Observers thought it logical that he would ultimately make common cause with K Chandrasekhar Rao of the TRS and forge an effective and united platform for the launch of a new state of Telangana. It did not happen. It was logical but not likely.
Goud is a Goud, a prosperous backward class caste, if that is not a contradiction in terms. KCR is a Velama, a forward caste of fewer numbers. It was never possible that the strongly territorial and imperious KCR would yield a place of honour to the richer and more well-read Goud. He had already shown that he was not a no. 1 who would be comfortable with a powerful no. 2 when he admitted A Narendra, a Padmashali, into the TRS, and then ignored him, forcing him to ultimately leave the party.
Goud would never brook such treatment. Why would he when had not deferred to even the mighty Chandrababu Naidu.

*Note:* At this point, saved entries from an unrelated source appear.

Relaxed structures from a DFT study of SiO adsorbed on Ru(10-15)

They can include metastable forms and reference structures, such as a clean host or a free molecule. Learned potentials proposed many of the starting structures, and made any amorphous part.

A slab (ORu80Si), relaxed in rev-vdW-DF2 with the first 40 atoms held:
82
Lattice="12.5651 0 0 -1.1695 10.7792 0 0 0 22.5" pbc="T T F"
Ru 6.883 0.747 6
Ru 6.591 3.442 6
Ru 6.299 6.136 6
Ru 6.006 8.831 6
Ru 0.308 0.034 6.134
Ru 0.016 2.728 6.134
Ru -0.276 5.423 6.134
Ru -0.569 8.118 6.134
Ru 4.544 1.856 6.804
Ru 4.252 4.551 6.804
Ru 3.96 7.246 6.804
Ru 3.667 9.941 6.804
Ru 10.535 1.143 6.937
Ru 10.242 3.838 6.937
Ru 9.95 6.533 6.937
Ru 9.657 9.227 6.937
Ru 2.498 0.271 7.607
Ru 2.205 2.966 7.607
Ru 1.913 5.661 7.607
Ru 1.621 8.355 7.607
Ru 8.196 2.252 7.741
Ru 7.903 4.947 7.741
Ru 7.611 7.642 7.741
Ru 7.318 10.337 7.741
Ru 0.159 1.381 8.411
Ru -0.134 4.075 8.411
Ru -0.426 6.77 8.411
Ru -0.718 9.465 8.411
Ru 6.149 0.667 8.544
Ru 5.857 3.362 8.544
Ru 5.564 6.057 8.544
Ru 5.272 8.752 8.544
Ru 10.385 2.49 9.214
Ru 10.092 5.185 9.214
Ru 9.8 7.88 9.214
Ru 9.508 10.574 9.214
Ru 3.81 1.777 9.348
Ru 3.518 4.471 9.348
Ru 3.225 7.166 9.348
Ru 2.933 9.861 9.348
Ru 8.331 0.897 10.001
Ru 8.045 3.6 10.018
Ru 7.745 6.301 10.001
Ru 7.468 8.99 10.008
Ru 1.769 0.194 10.116
Ru 1.475 2.882 10.112
Ru 1.181 5.585 10.11
Ru 0.891 8.273 10.116
Ru 6.001 2.012 10.799
Ru 5.703 4.713 10.8
Ru 5.415 7.412 10.803
Ru 5.12 10.091 10.808
Ru 11.089 9.383 10.937
Ru 11.977 1.31 10.957
Ru 11.681 3.993 10.956
Ru 11.396 6.68 10.956
Ru 3.933 0.42 11.645
Ru 3.63 3.118 11.643
Ru 3.057 8.517 11.641
Ru 9.656 2.351 11.715
Ru 9.35 5.164 11.714
Ru 3.337 5.818 11.653
Ru 9.038 7.799 11.733
Ru 8.746 10.49 11.732
Ru 1.572 1.536 12.338
Ru 1.309 4.232 12.311
Ru 0.989 6.916 12.336
Ru 0.694 9.619 12.323
Ru 7.537 0.799 12.476
Ru 6.947 6.229 12.475
Ru 6.684 8.906 12.476
Ru 7.228 3.513 12.569
Ru 11.311 8.064 13.089
Ru 11.023 10.717 13.09
Ru 5.293 1.924 13.236
Ru 11.93 2.676 13.151
Ru 4.999 4.648 13.238
Ru 11.64 5.334 13.151
Ru 4.725 7.332 13.234
Ru 4.439 10.021 13.24
Si 9.342 3.74 13.633
O 10.739 3.893 14.532

A slab (ORu80Si), relaxed in rev-vdW-DF2 with the first 40 atoms held:
82
Lattice="12.5651 0 0 -1.1695 10.7792 0 0 0 22.5" pbc="T T F"
Ru 6.883 0.747 6
Ru 6.591 3.442 6
Ru 6.299 6.136 6
Ru 6.006 8.831 6
Ru 0.308 0.034 6.134
Ru 0.016 2.728 6.134
Ru -0.276 5.423 6.134
Ru -0.569 8.118 6.134
Ru 4.544 1.856 6.804
Ru 4.252 4.551 6.804
Ru 3.96 7.246 6.804
Ru 3.667 9.941 6.804
Ru 10.535 1.143 6.937
Ru 10.242 3.838 6.937
Ru 9.95 6.533 6.937
Ru 9.657 9.227 6.937
Ru 2.498 0.271 7.607
Ru 2.205 2.966 7.607
Ru 1.913 5.661 7.607
Ru 1.621 8.355 7.607
Ru 8.196 2.252 7.741
Ru 7.903 4.947 7.741
Ru 7.611 7.642 7.741
Ru 7.318 10.337 7.741
Ru 0.159 1.381 8.411
Ru -0.134 4.075 8.411
Ru -0.426 6.77 8.411
Ru -0.718 9.465 8.411
Ru 6.149 0.667 8.544
Ru 5.857 3.362 8.544
Ru 5.564 6.057 8.544
Ru 5.272 8.752 8.544
Ru 10.385 2.49 9.214
Ru 10.092 5.185 9.214
Ru 9.8 7.88 9.214
Ru 9.508 10.574 9.214
Ru 3.81 1.777 9.348
Ru 3.518 4.471 9.348
Ru 3.225 7.166 9.348
Ru 2.933 9.861 9.348
Ru 8.331 0.893 9.998
Ru 8.042 3.6 10.017
Ru 7.743 6.304 9.999
Ru 7.471 8.99 10.008
Ru 1.769 0.189 10.112
Ru 1.473 2.885 10.123
Ru 1.182 5.582 10.122
Ru 0.89 8.278 10.112
Ru 6.003 2.024 10.813
Ru 5.711 4.703 10.814
Ru 5.416 7.409 10.801
Ru 5.124 10.095 10.803
Ru 11.971 1.308 10.943
Ru 11.389 6.681 10.943
Ru 11.09 9.383 10.935
Ru 11.685 3.994 10.957
Ru 3.635 3.123 11.645
Ru 3.047 8.512 11.641
Ru 3.928 0.429 11.653
Ru 9.647 2.361 11.692
Ru 9.345 5.152 11.693
Ru 3.344 5.808 11.656
Ru 9.042 7.796 11.735
Ru 8.749 10.493 11.735
Ru 1.586 1.525 12.332
Ru 1.284 4.23 12.345
Ru 1.001 6.93 12.33
Ru 0.69 9.619 12.323
Ru 7.535 0.794 12.472
Ru 6.945 6.233 12.472
Ru 6.682 8.905 12.475
Ru 7.282 3.518 12.551
Ru 11.88 2.65 13.124
Ru 11.59 5.349 13.124
Ru 11.305 8.05 13.088
Ru 11.012 10.73 13.087
Ru 5.292 1.921 13.243
Ru 4.997 4.649 13.246
Ru 4.723 7.335 13.228
Ru 4.434 10.02 13.231
Si 9.735 3.783 13.719
O 8.269 3.622 14.425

Goud comes from a class of politicians who entered big-time politics when N T Rama Rao founded the TDP and attracted young leaders from newly ambitious castes. Goud was one of them. Through a series of right moves, and by staying on the right side of the Viceroy Vennupotu, he emerged as Naidu’s no. 2 by the late 1990s. When the Alipiri assassination attempt took place against Naidu in Tirupati in 2003, and for a tense half hour everyone feared the worst, his name was whispered as the successor.
When a rising leader gets to the whispered successor stage, his departure is imminent. Goud could grow no further under that banyan tree. This came home to him in late 2007 when Naidu, now insecure out of power, began sucking up to his brood of brothers-in-law. Goud bid a sad farewell to Naidu over an amicable cup of tea and launched the Nava Telangana Party.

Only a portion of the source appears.